- [EXERCISE DETAILS] Report back every line from the entries below in which the word "Fermi" occurs.

- [Dataset records]
══════════

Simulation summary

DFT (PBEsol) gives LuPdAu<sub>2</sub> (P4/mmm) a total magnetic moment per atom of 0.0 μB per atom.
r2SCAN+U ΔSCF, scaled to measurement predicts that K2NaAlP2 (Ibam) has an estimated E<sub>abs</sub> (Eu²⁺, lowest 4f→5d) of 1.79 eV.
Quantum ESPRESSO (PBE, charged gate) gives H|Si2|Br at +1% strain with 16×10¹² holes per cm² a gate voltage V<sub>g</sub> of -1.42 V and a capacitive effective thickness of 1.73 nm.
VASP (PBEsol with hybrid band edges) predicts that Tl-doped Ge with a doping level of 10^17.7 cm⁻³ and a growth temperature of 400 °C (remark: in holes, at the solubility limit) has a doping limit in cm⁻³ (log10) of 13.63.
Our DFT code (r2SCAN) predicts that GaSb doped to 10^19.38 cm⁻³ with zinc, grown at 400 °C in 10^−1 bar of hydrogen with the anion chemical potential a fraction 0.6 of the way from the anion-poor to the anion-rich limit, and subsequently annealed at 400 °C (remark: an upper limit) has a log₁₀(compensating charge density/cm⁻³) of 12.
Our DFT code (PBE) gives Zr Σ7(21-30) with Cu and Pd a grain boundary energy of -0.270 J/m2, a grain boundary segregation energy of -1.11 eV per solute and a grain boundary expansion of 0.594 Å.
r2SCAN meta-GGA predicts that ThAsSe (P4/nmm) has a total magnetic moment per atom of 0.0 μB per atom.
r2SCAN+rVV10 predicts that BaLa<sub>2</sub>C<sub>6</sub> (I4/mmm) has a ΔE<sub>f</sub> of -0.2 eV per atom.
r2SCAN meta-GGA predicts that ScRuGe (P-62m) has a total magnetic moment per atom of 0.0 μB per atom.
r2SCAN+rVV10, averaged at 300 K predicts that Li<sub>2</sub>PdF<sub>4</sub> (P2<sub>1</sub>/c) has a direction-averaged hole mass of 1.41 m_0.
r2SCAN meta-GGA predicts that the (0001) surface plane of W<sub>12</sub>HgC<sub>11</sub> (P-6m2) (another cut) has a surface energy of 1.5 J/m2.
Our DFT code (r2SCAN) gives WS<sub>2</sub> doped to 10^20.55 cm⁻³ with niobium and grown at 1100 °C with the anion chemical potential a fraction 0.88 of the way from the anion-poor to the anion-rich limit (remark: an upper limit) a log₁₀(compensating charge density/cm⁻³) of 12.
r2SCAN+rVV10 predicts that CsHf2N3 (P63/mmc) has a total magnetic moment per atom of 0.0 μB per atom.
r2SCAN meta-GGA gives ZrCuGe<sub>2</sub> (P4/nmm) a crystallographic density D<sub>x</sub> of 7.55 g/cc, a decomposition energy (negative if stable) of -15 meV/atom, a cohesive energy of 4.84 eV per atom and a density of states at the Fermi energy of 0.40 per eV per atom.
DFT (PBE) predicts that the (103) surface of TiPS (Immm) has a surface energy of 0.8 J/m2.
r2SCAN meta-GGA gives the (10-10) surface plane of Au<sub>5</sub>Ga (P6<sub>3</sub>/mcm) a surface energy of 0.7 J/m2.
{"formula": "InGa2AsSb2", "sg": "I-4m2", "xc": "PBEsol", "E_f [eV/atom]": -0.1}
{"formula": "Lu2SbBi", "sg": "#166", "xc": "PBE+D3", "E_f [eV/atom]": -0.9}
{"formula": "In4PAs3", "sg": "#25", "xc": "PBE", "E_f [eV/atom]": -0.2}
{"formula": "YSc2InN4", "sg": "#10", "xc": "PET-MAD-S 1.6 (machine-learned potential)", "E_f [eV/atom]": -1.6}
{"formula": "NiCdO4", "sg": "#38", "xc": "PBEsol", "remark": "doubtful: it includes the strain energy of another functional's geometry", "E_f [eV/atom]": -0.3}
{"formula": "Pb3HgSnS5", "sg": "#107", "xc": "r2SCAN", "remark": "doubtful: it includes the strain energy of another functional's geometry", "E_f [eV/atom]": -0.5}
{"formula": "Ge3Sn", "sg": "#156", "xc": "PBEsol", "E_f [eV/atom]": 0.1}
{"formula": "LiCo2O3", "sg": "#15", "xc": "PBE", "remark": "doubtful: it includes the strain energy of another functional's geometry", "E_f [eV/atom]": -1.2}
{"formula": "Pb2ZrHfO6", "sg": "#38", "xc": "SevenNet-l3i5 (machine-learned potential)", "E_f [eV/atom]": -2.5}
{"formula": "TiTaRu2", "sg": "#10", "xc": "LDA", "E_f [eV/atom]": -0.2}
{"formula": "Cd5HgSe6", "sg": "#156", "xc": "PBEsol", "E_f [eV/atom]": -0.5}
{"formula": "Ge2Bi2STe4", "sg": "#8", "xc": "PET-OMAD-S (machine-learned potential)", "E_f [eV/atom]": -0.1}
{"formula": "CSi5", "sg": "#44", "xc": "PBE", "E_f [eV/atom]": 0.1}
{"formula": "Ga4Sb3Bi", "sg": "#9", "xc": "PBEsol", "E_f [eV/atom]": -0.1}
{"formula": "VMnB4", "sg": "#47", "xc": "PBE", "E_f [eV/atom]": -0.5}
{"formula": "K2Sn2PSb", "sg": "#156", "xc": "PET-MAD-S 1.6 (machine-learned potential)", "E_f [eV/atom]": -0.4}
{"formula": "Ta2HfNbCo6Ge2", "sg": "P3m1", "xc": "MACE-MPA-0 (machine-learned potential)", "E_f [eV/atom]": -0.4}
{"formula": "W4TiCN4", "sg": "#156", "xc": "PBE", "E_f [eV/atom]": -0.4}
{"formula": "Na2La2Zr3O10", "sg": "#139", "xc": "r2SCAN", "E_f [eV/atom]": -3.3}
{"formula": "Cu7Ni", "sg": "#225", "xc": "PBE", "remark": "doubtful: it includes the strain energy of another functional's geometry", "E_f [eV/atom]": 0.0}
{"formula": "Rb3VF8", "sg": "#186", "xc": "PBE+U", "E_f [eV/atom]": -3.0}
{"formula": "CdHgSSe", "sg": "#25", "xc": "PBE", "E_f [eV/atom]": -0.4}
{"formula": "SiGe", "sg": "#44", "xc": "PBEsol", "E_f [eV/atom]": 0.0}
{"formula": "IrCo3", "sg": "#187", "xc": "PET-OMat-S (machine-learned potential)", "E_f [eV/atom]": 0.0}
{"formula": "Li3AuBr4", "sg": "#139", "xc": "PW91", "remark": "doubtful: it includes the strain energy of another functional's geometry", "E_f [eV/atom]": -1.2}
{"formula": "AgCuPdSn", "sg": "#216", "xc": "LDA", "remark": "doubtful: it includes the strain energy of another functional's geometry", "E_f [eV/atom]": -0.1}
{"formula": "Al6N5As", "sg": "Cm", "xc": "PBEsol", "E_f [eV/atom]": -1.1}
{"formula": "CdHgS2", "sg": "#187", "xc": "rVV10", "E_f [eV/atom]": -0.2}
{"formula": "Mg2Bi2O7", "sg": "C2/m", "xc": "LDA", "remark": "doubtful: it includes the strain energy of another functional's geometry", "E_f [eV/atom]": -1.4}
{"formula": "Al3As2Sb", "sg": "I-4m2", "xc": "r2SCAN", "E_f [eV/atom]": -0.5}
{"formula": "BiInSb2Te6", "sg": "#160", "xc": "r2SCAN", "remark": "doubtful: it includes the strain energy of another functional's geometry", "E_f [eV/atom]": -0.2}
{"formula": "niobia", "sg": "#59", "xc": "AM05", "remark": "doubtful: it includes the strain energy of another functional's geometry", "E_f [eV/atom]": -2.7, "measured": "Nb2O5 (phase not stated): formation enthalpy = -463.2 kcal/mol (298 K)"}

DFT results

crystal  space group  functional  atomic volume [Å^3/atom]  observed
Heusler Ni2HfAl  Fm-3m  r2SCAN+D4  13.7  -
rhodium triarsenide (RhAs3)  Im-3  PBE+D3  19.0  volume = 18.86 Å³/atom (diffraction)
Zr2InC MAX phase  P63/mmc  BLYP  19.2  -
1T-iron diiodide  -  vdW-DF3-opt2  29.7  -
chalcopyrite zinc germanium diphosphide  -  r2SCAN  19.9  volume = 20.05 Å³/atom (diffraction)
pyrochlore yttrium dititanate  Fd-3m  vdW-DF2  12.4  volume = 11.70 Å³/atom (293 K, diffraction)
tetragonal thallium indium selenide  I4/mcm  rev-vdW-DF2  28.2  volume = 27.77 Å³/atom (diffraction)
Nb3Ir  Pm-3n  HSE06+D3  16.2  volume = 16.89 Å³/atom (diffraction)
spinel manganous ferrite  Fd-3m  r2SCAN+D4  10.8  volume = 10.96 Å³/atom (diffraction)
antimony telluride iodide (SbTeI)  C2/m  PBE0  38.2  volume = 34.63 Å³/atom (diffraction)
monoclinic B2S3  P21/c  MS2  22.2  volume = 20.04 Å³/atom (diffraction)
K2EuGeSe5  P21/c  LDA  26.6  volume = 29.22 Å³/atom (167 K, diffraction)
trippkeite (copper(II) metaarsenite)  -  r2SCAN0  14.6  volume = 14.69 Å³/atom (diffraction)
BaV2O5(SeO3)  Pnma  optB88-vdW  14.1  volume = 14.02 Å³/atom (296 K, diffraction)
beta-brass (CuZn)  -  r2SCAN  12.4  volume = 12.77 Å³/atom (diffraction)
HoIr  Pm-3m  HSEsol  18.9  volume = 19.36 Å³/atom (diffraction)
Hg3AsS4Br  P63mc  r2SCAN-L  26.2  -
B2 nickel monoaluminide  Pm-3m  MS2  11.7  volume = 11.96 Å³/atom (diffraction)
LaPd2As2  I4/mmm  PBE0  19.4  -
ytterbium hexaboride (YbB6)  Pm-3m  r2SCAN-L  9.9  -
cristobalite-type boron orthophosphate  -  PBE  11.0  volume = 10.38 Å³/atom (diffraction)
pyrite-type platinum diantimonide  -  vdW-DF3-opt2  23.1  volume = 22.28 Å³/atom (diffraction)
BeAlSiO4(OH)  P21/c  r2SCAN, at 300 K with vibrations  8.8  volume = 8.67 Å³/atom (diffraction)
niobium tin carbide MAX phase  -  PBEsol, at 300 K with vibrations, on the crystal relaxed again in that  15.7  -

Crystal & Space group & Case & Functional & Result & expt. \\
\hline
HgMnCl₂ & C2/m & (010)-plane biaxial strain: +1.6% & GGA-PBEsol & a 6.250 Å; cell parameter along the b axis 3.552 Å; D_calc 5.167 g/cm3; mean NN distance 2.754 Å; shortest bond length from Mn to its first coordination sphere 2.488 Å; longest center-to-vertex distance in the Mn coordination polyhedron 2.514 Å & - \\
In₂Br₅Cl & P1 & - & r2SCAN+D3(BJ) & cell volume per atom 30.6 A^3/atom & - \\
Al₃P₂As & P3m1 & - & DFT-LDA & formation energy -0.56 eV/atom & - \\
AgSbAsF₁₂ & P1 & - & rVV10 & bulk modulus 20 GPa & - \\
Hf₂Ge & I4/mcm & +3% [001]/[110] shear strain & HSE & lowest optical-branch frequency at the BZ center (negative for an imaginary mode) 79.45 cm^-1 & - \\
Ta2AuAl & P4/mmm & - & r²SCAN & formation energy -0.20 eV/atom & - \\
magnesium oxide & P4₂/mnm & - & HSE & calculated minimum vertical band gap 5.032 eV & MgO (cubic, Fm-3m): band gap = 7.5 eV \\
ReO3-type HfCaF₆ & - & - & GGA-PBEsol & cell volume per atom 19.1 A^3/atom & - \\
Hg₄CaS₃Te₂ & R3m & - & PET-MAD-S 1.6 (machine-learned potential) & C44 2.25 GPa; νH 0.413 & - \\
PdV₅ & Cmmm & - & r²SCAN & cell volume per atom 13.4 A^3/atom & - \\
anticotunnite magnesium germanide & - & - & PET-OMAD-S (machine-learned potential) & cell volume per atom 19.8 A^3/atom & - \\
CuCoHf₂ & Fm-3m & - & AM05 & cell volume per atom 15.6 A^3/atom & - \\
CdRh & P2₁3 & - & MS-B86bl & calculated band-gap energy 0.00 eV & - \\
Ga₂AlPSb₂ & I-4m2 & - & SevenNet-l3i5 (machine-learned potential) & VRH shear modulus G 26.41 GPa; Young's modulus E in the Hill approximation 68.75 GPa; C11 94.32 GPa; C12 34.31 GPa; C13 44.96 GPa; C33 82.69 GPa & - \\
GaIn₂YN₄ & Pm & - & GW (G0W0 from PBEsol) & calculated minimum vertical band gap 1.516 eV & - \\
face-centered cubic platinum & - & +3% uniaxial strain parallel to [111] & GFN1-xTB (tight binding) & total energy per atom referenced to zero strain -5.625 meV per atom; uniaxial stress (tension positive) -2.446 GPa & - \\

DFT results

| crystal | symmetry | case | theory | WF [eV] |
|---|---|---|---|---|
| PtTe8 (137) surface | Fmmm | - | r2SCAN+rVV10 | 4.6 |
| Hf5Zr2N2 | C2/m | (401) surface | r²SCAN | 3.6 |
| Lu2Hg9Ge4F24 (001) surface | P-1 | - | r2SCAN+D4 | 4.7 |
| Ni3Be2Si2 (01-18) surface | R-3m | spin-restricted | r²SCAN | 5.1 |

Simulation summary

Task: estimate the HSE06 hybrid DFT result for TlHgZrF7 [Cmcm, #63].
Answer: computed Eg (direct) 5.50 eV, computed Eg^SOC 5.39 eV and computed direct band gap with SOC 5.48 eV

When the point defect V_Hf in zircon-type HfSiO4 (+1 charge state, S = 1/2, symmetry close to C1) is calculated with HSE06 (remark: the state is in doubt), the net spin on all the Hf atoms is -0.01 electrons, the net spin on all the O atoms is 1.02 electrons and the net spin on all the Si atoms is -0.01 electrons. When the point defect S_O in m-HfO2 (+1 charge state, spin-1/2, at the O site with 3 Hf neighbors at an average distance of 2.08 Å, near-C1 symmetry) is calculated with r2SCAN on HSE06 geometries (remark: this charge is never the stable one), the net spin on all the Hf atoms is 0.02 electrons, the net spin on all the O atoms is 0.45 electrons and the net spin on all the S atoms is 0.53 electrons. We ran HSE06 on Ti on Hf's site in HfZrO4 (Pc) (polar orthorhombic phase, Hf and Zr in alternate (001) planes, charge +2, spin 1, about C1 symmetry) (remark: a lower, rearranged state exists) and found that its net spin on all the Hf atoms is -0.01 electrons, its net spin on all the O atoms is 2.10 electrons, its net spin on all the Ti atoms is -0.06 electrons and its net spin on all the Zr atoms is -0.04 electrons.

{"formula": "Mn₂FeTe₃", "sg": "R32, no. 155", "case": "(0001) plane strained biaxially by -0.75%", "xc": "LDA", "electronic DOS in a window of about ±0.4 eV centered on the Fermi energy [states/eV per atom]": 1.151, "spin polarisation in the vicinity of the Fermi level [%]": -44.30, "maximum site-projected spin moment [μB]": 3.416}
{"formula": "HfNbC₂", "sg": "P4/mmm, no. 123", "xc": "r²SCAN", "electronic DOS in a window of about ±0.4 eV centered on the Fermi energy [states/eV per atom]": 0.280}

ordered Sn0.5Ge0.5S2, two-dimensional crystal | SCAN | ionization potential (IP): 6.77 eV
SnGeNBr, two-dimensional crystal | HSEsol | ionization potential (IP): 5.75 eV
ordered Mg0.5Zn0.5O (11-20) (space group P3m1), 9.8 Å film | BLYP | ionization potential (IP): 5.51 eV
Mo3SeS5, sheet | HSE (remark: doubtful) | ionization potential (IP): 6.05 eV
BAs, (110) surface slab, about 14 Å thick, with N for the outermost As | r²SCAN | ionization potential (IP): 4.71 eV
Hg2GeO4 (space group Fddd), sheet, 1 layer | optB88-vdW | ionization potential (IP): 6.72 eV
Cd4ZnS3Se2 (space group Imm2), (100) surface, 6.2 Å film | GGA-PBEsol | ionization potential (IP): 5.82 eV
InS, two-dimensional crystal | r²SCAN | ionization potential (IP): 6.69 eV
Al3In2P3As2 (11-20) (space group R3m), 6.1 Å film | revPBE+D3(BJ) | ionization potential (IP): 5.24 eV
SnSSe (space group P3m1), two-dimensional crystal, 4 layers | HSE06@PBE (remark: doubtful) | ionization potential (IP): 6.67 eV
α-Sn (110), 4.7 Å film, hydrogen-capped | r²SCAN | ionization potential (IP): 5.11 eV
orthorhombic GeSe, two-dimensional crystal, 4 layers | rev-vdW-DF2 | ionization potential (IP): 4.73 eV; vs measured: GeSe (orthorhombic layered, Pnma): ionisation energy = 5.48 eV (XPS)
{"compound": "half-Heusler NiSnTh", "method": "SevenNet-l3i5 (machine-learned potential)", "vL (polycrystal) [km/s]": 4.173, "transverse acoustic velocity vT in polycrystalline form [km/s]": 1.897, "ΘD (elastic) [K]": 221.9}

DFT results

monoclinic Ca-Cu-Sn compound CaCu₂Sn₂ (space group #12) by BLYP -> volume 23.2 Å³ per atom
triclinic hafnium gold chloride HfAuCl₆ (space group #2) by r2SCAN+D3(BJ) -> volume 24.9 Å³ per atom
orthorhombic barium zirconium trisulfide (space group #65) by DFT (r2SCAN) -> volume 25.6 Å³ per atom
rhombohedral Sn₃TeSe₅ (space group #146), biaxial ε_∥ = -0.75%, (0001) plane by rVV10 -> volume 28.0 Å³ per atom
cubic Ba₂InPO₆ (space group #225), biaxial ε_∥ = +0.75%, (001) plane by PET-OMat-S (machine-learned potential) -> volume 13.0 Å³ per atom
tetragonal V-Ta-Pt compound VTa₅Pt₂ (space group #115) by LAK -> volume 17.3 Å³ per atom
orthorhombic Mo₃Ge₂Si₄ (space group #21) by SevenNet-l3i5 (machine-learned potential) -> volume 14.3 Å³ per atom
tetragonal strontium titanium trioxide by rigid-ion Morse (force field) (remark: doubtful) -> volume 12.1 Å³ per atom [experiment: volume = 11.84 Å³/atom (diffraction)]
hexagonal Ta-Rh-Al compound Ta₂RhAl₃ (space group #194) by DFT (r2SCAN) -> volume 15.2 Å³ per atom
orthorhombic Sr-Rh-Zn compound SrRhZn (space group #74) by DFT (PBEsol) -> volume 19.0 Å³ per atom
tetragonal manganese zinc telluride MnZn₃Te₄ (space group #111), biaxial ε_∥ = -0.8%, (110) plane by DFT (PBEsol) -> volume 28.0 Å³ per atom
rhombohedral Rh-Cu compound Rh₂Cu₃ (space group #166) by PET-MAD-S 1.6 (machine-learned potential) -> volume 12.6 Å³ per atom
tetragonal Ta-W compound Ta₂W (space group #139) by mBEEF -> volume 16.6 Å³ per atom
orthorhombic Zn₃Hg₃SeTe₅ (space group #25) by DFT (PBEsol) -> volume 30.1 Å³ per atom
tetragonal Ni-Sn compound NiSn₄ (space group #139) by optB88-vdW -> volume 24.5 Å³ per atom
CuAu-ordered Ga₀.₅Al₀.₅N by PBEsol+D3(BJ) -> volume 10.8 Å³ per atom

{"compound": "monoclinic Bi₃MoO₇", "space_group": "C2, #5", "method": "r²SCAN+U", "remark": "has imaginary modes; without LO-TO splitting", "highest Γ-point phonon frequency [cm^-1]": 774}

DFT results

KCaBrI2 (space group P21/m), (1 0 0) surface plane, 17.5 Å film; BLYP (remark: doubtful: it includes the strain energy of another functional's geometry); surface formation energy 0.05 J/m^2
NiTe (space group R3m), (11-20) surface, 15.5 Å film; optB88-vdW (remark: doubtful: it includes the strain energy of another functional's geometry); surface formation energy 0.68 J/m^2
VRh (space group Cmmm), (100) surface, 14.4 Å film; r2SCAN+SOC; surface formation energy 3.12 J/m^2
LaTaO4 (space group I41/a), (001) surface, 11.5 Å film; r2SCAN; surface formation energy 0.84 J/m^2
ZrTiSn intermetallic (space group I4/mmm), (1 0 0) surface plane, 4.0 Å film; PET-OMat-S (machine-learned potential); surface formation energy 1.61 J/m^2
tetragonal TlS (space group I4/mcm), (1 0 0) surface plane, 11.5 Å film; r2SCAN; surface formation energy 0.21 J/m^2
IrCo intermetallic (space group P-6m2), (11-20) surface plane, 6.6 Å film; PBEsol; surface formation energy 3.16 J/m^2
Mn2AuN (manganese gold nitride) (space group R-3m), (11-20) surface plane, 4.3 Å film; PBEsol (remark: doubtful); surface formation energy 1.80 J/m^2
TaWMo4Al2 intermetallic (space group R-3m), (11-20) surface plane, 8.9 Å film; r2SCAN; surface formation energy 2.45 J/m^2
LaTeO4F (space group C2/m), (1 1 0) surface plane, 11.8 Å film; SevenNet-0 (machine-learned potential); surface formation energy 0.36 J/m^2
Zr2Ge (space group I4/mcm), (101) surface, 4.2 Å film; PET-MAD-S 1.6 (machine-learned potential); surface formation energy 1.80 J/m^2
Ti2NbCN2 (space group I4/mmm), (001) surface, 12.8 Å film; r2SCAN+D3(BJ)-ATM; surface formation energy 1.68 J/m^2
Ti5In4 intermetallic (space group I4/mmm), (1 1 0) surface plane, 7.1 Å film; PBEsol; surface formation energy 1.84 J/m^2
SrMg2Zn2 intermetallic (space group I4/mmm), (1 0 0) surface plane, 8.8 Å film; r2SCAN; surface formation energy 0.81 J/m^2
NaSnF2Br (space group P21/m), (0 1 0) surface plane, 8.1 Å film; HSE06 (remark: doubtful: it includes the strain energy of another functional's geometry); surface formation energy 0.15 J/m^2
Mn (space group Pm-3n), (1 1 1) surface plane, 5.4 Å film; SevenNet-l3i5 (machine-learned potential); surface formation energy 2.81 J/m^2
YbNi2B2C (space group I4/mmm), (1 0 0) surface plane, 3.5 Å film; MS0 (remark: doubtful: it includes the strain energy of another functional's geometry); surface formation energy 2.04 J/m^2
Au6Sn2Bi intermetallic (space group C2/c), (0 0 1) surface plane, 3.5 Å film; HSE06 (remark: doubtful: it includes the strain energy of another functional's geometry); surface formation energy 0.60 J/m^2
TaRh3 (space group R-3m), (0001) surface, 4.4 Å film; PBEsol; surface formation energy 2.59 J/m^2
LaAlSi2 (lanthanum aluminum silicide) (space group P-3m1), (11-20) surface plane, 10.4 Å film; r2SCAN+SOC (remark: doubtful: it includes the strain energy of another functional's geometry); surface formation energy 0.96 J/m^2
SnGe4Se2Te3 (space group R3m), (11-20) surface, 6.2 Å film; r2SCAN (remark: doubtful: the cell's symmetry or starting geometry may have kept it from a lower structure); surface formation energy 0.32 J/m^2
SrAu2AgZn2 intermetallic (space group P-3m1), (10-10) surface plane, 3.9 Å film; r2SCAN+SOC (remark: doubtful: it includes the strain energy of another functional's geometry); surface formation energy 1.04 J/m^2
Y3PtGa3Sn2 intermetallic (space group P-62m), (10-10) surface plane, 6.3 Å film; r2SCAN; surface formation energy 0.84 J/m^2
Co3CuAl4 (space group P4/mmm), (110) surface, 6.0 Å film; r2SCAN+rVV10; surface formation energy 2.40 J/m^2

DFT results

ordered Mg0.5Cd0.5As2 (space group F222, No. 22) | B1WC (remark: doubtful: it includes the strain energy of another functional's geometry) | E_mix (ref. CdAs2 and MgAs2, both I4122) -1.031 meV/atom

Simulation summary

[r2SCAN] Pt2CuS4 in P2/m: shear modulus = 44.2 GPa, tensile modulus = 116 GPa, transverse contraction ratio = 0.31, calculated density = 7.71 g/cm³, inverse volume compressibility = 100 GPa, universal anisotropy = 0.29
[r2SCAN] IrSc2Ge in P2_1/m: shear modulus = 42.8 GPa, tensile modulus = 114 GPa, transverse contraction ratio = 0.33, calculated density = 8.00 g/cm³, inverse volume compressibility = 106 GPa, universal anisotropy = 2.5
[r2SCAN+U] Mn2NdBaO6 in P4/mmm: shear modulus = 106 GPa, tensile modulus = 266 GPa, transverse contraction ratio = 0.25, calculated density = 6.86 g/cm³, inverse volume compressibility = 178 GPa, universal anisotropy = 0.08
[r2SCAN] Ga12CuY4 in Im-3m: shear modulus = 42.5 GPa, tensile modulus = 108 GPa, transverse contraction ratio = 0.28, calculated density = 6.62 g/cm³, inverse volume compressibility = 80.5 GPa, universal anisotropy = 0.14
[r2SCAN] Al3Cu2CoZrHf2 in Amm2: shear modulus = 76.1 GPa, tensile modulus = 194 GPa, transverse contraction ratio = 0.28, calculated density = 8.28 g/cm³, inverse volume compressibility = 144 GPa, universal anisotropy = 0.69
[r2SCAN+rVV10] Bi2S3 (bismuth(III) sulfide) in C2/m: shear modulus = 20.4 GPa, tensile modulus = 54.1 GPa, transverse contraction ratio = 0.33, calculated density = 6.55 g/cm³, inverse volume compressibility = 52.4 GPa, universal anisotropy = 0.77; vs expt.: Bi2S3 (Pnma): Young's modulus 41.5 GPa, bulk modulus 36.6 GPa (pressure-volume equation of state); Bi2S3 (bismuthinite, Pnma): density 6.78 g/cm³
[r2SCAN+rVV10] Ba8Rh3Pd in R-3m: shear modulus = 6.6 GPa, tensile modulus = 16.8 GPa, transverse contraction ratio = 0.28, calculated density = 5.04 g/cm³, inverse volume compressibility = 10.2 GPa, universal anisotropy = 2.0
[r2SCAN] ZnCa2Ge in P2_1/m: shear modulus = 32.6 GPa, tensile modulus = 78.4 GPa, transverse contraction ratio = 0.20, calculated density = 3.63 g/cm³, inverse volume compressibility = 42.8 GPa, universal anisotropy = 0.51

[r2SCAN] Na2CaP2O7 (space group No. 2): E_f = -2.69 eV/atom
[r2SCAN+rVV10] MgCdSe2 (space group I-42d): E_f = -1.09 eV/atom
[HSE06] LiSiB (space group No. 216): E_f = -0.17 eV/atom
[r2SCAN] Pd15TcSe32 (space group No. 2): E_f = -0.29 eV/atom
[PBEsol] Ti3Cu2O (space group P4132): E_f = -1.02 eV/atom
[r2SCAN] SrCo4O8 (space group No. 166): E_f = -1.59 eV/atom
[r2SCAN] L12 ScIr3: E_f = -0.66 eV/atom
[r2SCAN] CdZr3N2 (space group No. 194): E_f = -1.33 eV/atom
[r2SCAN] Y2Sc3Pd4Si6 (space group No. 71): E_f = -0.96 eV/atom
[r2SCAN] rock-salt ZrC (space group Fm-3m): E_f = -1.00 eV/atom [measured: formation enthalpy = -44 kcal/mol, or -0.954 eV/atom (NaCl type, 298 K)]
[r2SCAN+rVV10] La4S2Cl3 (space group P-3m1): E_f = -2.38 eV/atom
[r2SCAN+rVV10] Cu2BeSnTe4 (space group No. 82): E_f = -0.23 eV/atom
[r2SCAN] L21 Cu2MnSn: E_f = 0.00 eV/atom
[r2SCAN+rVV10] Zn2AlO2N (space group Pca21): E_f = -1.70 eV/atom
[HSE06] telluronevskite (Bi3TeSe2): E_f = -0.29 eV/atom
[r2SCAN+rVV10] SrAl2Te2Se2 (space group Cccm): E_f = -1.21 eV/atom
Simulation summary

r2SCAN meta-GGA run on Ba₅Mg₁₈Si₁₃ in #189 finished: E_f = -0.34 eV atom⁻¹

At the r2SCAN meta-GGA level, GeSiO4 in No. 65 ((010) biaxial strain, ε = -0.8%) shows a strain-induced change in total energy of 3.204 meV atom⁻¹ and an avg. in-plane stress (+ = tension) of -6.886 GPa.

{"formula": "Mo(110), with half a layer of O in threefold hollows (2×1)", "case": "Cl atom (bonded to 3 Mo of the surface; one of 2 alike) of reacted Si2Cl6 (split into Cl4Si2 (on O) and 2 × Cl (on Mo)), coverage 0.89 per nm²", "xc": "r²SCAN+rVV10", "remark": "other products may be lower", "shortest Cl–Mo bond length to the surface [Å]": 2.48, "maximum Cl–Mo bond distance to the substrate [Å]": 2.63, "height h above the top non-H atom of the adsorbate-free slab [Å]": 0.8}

══════════

- [YOUR RESPONSE]
r2SCAN meta-GGA gives ZrCuGe<sub>2</sub> (P4/nmm) a crystallographic density D<sub>x</sub> of 7.55 g/cc, a decomposition energy (negative if stable) of -15 meV/atom, a cohesive energy of 4.84 eV per atom and a density of states at the Fermi energy of 0.40 per eV per atom.
{"formula": "Mn₂FeTe₃", "sg": "R32, no. 155", "case": "(0001) plane strained biaxially by -0.75%", "xc": "LDA", "electronic DOS in a window of about ±0.4 eV centered on the Fermi energy [states/eV per atom]": 1.151, "spin polarisation in the vicinity of the Fermi level [%]": -44.30, "maximum site-projected spin moment [μB]": 3.416}
{"formula": "HfNbC₂", "sg": "P4/mmm, no. 123", "xc": "r²SCAN", "electronic DOS in a window of about ±0.4 eV centered on the Fermi energy [states/eV per atom]": 0.280}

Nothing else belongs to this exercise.